The Story of SWAT Officer Randy Simmons

Clarion Review (5 Stars)

Thousands of people mourned the death of SWAT officer Randy Simmons, who was killed during a hostage rescue mission. A twenty-seven-year veteran of the Los Angeles Police Department, he was the first Los Angeles SWAT team member killed in the line of duty. He was the consummate officer, always ready to put his life on the line. A dedicated officer to the end, Randy Simmons was also much more.

Four years after his death, his widow, Lisa Simmons, has published his biography, 41 D-Man of Valor: The Story of SWAT Officer Randy Simmons. Lovingly and proudly presented, the book details this very special man’s life and pays tribute to him. Simmons writes casually, as if speaking to a friend, with the occasional grammatical lapse. Her tale is a heady one that she is anxious to share; it is the stuff of made-for-TV movies.
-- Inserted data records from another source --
First-principles data

Task: estimate the HSE06 result for HfZnNiAl (space group P63mc).
Answer: formation energy -0.47 eV per atom

Q: What does PBEsol give for SrMn2P2 (space group P-3m1, No. 164)?
A: The formation energy is -0.66 eV per atom.

Q: What does HSE06 give for Y2SiS (space group R-3m, No. 166)?
A: The formation energy is -1.56 eV per atom.

Q: What does PBEsol+SOC give for NbW2Au3 (space group P4/mmm, No. 123) (remark: doubtful: it includes the strain energy of another functional's geometry)?
A: The formation energy is 0.21 eV per atom.

Q: What does r2SCAN give for ordered Mg0.5Hg0.5O (space group R-3m, No. 166)?
A: The formation energy is -1.69 eV per atom.

Q: What does MS2 give for Pd6Ge2S (space group P-62m) (remark: doubtful: it includes the strain energy of another functional's geometry)?
A: The formation energy is -0.40 eV per atom.

Task: estimate the HSE06 result for Ti2MoAl (space group Fm-3m, No. 225) (remark: doubtful: it includes the strain energy of another functional's geometry).
Answer: formation energy -0.36 eV per atom

Q: What does LAK give for La3As2S (space group Immm, No. 71) (remark: doubtful: it includes the strain energy of another functional's geometry)?
A: The formation energy is -2.01 eV per atom.

Task: estimate the LDA result for LaNi2PN (space group Cmcm, No. 63) (remark: doubtful: it includes the strain energy of another functional's geometry).
Answer: formation energy -0.99 eV per atom

Task: estimate the optB88-vdW result for Hg4Se3Te (space group R3m).
Answer: formation energy -0.10 eV per atom

Q: What does LDA give for Rh2PdSb (space group I4/mmm, No. 139)?
A: The formation energy is -0.26 eV per atom.

Q: What does PBEsol give for TiPtRhZn (space group I-4m2, No. 119)?
A: The formation energy is -0.82 eV per atom.

Q: What does PBEsol give for ordered NbTaSi0.25Ge0.75 (space group Amm2, No. 38)?
A: The formation energy is -0.40 eV per atom.

Q: What does PBEsol give for Ba4BiAs3O10 (space group P1)?
A: The formation energy is -2.10 eV per atom.

Task: estimate the LAK result for Hf2NiAl3 (space group R-3m, No. 166).
Answer: formation energy -0.57 eV per atom

Q: What does MS1 give for InSc2Hf (space group P4/mmm, No. 123)?
A: The formation energy is -0.27 eV per atom.

Q: What does r2SCAN give for ZnIn2Te2Se2 (space group C2)?
A: The formation energy is -0.61 eV per atom.

Q: What does TM give for Sn2PbGeSe2Te2 (space group Pm, No. 6) (remark: doubtful: it includes the strain energy of another functional's geometry)?
A: The formation energy is -0.32 eV per atom.

Q: What does r²SCAN+D3(BJ) give for ordered Mg2Si0.5Ge0.5O4 (space group P3m1, No. 156)?
A: The formation energy is -2.80 eV per atom.

Task: estimate the LDA result for SnPtS2Se2 (space group P3m1, No. 156) (remark: doubtful: it relaxed to a cell whose proportions differ from the given one's by over 8%).
Answer: formation energy -0.43 eV per atom

Q: What does AM05 give for Hf4PtZn (space group Cmmm, No. 65) (remark: doubtful: it includes the strain energy of another functional's geometry)?
A: The formation energy is -0.46 eV per atom.

Task: estimate the PBEsol result for ZnCd4S2Se3 (space group Imm2).
Answer: formation energy -0.61 eV per atom

Q: What does PBEsol give for Nb3MoRu2 (space group Cmmm, No. 65)?
A: The formation energy is -0.22 eV per atom.

Task: estimate the RPA@r²SCAN result for NbNi2Si2 (space group I4/mmm).
Answer: formation energy -0.50 eV per atom

Q: What does OFR2 give for Sr2Cu (space group I4/mcm) (remark: doubtful: it includes the strain energy of another functional's geometry)?
A: The formation energy is 0.07 eV per atom.

Q: What does PBEsol give for Hg2Zn4Se3Te3 (space group P3m1, No. 156)?
A: The formation energy is -0.37 eV per atom.

Task: estimate the PET-MAD-S 1.6 (machine-learned potential) result for Pb2BiInS5 (space group Cmc21) (remark: doubtful: it relaxed to a cell whose proportions differ from the given one's by over 8%).
Answer: formation energy -0.65 eV per atom

Task: estimate the BEEF-vdW result for SrMg7O8 (space group P3m1, No. 156).
Answer: formation energy -2.69 eV per atom

Task: estimate the HSE06 result for CaAgZnSi2 (space group I-4m2, No. 119).
Answer: formation energy -0.30 eV per atom

Q: What does SCAN+rVV10 give for Ti6InBi (space group P-6m2)?
A: The formation energy is -0.23 eV per atom.

Task: estimate the PBEsol result for In2AlAs3 (space group P-3m1).
Answer: formation energy -0.11 eV per atom

Q: What does HSE06 give for ordered MgCd1.5Zn0.5Sc (space group P-4m2, No. 115)?
A: The formation energy is -0.26 eV per atom.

Simmons has taken a long time to work through the issues of her husband’s death, and writing his biography was clearly a painful process. “Our memories allow us to live in a given moment even when it’s just for a matter of seconds,” she observes, finding at least some small consolation in having those memories. Hers was a strong and happy marriage, and Randy put his wife and two children ahead of everything else, including the LAPD. “Only soul mates could run our race, endure our active lifestyle, and remain married,” she writes. It is clear that she finds inspiration in both her husband’s life and his death.

A minister’s son, Randy was a devout Christian who “promised God that he would get his life right and serve Him totally.” It was not an empty promise, according to Simmons. Randy had a profound effect on many, both within the force and on the streets in the roughest parts of Los Angeles. Lisa describes him as “a master at sharing the gospel without sounding like a religious fanatic,” adding that “everyone knew he was a man of faith.” Fellow officers often were astounded to find him counseling gang members, street criminals, and drug addicts on changing their ways. His greatest mission was the Glory Kids Ministry, a community outreach program he established for children in the toughest crime areas of the city. Serving as a role model, Randy visited several neighborhoods every single Saturday, calling the kids together for “an edifying lesson and fun.” Both children and their parents looked forward to his weekly visits.

While Simmons does glorify her husband’s life, she also makes clear that Randy Simmons was a very special person. However readers may feel about Randy’s Christianity or the author’s unrestrained admiration for him and his good deeds, Officer Simmons was unmistakably a good man and a good cop. His story is inspiring.